> **Work instruction**: Only the lines of the data below from the one with "optical transmittance) |" through the one with "(C_Q) 114 MHz |" are wanted. Repeat them exactly.

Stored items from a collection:
* * * * * * *
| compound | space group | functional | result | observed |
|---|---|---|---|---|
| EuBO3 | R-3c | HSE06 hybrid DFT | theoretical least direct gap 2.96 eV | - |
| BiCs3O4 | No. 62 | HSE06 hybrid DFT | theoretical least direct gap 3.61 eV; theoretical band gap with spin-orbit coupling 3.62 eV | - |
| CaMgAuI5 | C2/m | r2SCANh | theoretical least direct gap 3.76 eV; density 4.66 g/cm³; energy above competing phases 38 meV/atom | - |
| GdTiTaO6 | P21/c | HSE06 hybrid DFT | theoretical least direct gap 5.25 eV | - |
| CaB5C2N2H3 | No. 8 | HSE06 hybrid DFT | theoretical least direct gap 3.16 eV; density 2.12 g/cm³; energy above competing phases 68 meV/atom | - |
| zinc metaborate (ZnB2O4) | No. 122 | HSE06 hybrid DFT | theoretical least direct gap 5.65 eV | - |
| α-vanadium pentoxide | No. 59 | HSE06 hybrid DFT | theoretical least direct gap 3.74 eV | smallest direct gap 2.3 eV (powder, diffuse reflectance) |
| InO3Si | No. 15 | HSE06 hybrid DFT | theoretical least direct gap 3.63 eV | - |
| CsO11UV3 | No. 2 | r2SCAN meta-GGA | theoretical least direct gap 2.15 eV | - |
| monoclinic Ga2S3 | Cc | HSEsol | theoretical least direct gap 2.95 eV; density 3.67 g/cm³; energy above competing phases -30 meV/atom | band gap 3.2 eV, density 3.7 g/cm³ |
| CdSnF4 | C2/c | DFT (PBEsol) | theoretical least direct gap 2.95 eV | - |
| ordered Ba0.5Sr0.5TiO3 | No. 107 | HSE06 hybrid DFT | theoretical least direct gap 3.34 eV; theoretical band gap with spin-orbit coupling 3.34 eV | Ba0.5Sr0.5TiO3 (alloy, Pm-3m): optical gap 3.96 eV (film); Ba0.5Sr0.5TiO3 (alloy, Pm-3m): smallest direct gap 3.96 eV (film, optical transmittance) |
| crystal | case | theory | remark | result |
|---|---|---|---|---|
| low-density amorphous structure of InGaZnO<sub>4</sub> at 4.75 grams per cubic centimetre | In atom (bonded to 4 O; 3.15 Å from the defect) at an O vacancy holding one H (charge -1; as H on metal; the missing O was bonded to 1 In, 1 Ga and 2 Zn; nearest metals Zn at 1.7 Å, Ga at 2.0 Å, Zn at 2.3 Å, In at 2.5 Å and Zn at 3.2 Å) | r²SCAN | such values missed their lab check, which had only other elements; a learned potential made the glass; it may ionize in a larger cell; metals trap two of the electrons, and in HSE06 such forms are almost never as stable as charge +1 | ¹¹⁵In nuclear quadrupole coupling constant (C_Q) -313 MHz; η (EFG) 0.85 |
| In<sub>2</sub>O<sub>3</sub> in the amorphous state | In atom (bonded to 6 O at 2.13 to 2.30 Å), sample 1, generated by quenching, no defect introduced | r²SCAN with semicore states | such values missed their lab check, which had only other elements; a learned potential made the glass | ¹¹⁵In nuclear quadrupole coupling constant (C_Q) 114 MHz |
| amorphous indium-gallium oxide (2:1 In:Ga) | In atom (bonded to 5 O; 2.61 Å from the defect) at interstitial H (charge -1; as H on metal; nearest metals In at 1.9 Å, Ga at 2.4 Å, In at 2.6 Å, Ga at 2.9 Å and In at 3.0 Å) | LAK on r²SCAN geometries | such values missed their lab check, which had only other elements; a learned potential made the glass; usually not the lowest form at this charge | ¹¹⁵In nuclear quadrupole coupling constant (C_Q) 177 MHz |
* * * * * * *
> **Answer to this problem**:
| ordered Ba0.5Sr0.5TiO3 | No. 107 | HSE06 hybrid DFT | theoretical least direct gap 3.34 eV; theoretical band gap with spin-orbit coupling 3.34 eV | Ba0.5Sr0.5TiO3 (alloy, Pm-3m): optical gap 3.96 eV (film); Ba0.5Sr0.5TiO3 (alloy, Pm-3m): smallest direct gap 3.96 eV (film, optical transmittance) |
| crystal | case | theory | remark | result |
|---|---|---|---|---|
| low-density amorphous structure of InGaZnO<sub>4</sub> at 4.75 grams per cubic centimetre | In atom (bonded to 4 O; 3.15 Å from the defect) at an O vacancy holding one H (charge -1; as H on metal; the missing O was bonded to 1 In, 1 Ga and 2 Zn; nearest metals Zn at 1.7 Å, Ga at 2.0 Å, Zn at 2.3 Å, In at 2.5 Å and Zn at 3.2 Å) | r²SCAN | such values missed their lab check, which had only other elements; a learned potential made the glass; it may ionize in a larger cell; metals trap two of the electrons, and in HSE06 such forms are almost never as stable as charge +1 | ¹¹⁵In nuclear quadrupole coupling constant (C_Q) -313 MHz; η (EFG) 0.85 |
| In<sub>2</sub>O<sub>3</sub> in the amorphous state | In atom (bonded to 6 O at 2.13 to 2.30 Å), sample 1, generated by quenching, no defect introduced | r²SCAN with semicore states | such values missed their lab check, which had only other elements; a learned potential made the glass | ¹¹⁵In nuclear quadrupole coupling constant (C_Q) 114 MHz |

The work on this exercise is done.